Boosting untuk Imbalance

Saat ini saya sedang mengikuti sidang TA Arie Yanuar ttg Boosting untuk Imbalance. Beberapa coretan:
• Apakah data buatan tsb, sdh mencerminkan kasus riil. Bagaimana sebuah data riil dimapkan to the synthetic data.
• Kritisi the synthetic data.
• How about the other factors, such as: the type of attribute. (eg. Categorical vs numeric).
• What are the difficulty faced by imbalance data? (what is imbalance problem mean)
• The evaluation measure: just only for minority data. It is better for majority data as well.
• The next research for data: include the cost.

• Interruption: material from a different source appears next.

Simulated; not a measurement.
{"formula": "Mg2NiAu4", "space_group": "I4/mmm", "property": "relaxed structure and formation energy", "method": {"name": "r²SCAN", "program": "our DFT code", "known_error": "On alloys and other crystals with few anions or none in our tests, it missed measured formation enthalpies by 0.05 eV per atom and volumes by 1.5% on average. Its competing phases and elements may have used any of our builds. Put on one zero, their energies agreed within 0.13 meV per atom in nine of ten, but about one magnetic run in fifty ended in another state."}, "notes": ["A learned potential took the relaxation's first steps, and DFT finished it. No distortion of lower symmetry was looked for, except any that an order of spins or orbitals brings, so the crystal may be unstable against one.", "The values with spin–orbit coupling rest on a further run, with no atom moved. All the others leave it out. In our tests on six compounds, our DFT code and VASP differed by 0.01 eV per atom on average in the coupling's effect on the formation energy.", "The hull is built from a list of measured and predicted phases of these elements, in the same method. Most of those were relaxed by a learned potential and then loosely by DFT, which in a few left the potential's cell as it was.", "In our tests the cohesive energies of 22 transition metals missed by 0.4 eV per atom on average, and a compound carries its elements' errors in proportion.", "The states at the Fermi level are averaged over about 0.1 eV.", "The formation energy is relative to hcp Mg, ferromagnetic fcc Ni and fcc Au.", "Our list of phases has no other structure of this formula, so none was compared."], "values": {"formation_energy_eV_per_atom": -0.337, "energy_above_hull_meV_per_atom": 72, "cohesive_energy_eV_per_atom": 3.45, "band_gap_eV": 0.0, "states_at_fermi_level_per_eV_per_atom": 0.32, "unenhanced_sommerfeld_coefficient_mJ_per_K2_per_mol_of_atoms": 0.76, "density_g_per_cm3": 12.26, "volume_Å3_per_atom": 17.32, "magnetic_order": "none", "formation_energy_with_spin_orbit_eV_per_atom": -0.352, "band_gap_with_spin_orbit_eV": 0.0, "states_at_fermi_level_with_spin_orbit_per_eV_per_atom": 0.31, "dimensions_of_bonding": 3, "is_polar": false, "nearest_neighbours_Å": {"Mg–Au": 2.77, "Ni–Au": 2.77}, "neighbours": {"Mg": "8 Au at 2.77 Å and 2 Ni at 2.79 Å", "Ni": "8 Au at 2.77 Å and 4 Mg at 2.79 Å [cuboctahedron]", "Au": "4 Mg at 2.77 Å, 2 Ni at 2.77 Å and 4 Au at 2.79 Å"}, "shortest_distances_of_other_pairs_Å": {"Mg–Mg": 3.9}, "lowest_mixture_of_other_formulas": [{"formula": "Mg2Au3", "space_group": "I4/mmm", "share_of_atoms": 0.476, "formation_energy_eV_per_atom": -0.533, "structure_is_from": "Alexandria"}, {"formula": "MgAu3", "space_group": "Cmcm", "share_of_atoms": 0.381, "formation_energy_eV_per_atom": -0.408, "structure_is_from": "the Materials Project"}, {"formula": "Ni", "share_of_atoms": 0.143}], "energy_above_that_mixture_meV_per_atom": 72}, "structure": {"cell": {"a": 5.576, "c": 7.798}, "sites": [["Mg", "4c", 0, 0.5, 0], ["Ni", "2a", 0, 0, 0], ["Au", "8f", 0.25, 0.25, 0.25]], "relaxed_in": "r²SCAN", "before_relaxation": {"source": "a calculated one from the Alexandria database", "space_group": "I4/mmm", "cell": {"a": 5.661, "c": 7.859}, "sites": [["Mg", "4c", 0, 0.5, 0], ["Ni", "2a", 0, 0, 0], ["Au", "8f", 0.25, 0.25, 0.25]]}}, "notes_on_the_results": {"notes": ["No lower state came from starting with parallel or opposed spins."]}, "run_times": {"relaxation_and_ground_state": ["The learned potential PET-OMat, first guess at the structure, which DFT may not use (7 atoms): 7 s on 4 vCPUs (Intel Xeon).", "Our DFT code, r²SCAN single point, 9 runs: from 7 s (7 atoms, 300 k-points, light settings) to 16 s (14 atoms, 150 k-points, spin-polarised, light settings) on 4 vCPUs (AMD EPYC), summing to 98 s.", "Our DFT code, r²SCAN single point (14 atoms, 192 k-points, spin-polarised, light settings): 12 s on 16 vCPUs (AMD EPYC).", "Our DFT code, r²SCAN relaxation (7 atoms, 7×7×7 k-mesh, 6 steps): 14 s on 4 vCPUs (AMD EPYC).", "Our DFT code, r²SCAN relaxation (7 atoms, 9×9×9 k-mesh, 5 steps): 10 s on 16 vCPUs (AMD EPYC).", "Our DFT code, r²SCAN single point with band energies (7 atoms, 7×7×7 k-mesh, bands at 163 k-points): 21 s on 4 vCPUs (AMD EPYC).", "Our DFT code, r²SCAN single point with density of states (7 atoms, 6×6×6 k-mesh, 12×12×12 k-mesh for the density of states): 18 s on 4 vCPUs (AMD EPYC).", "Our DFT code, r²SCAN+SOC single point with density of states (7 atoms, 6×6×6 k-mesh, 12×12×12 k-mesh for the density of states): 20 s on 16 vCPUs (AMD EPYC).", "Together these used 22 vCPU-minutes."]}}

• Make an writing about the generic handling for imbalance on boosting methods. And make conclusion about what kind f approach better for imbalance problem.
• Survey paper and tutorial slide: boosting for imbalance problem.  submit for conference.
• What new in the TA? Noise dataset.
• Does boosting approach suitable (from theoretical view) for imbalance problem?
• No sampling?
• How about the splitting for training and testing data? What is the training and the testing data.
• The type of data of training and testing is the same?
• The number of iteration: Arie choosed 10.
• How boosting methods handle imbalance problem? Boosting designed for imbalance are better than boosting not designed for imbalance?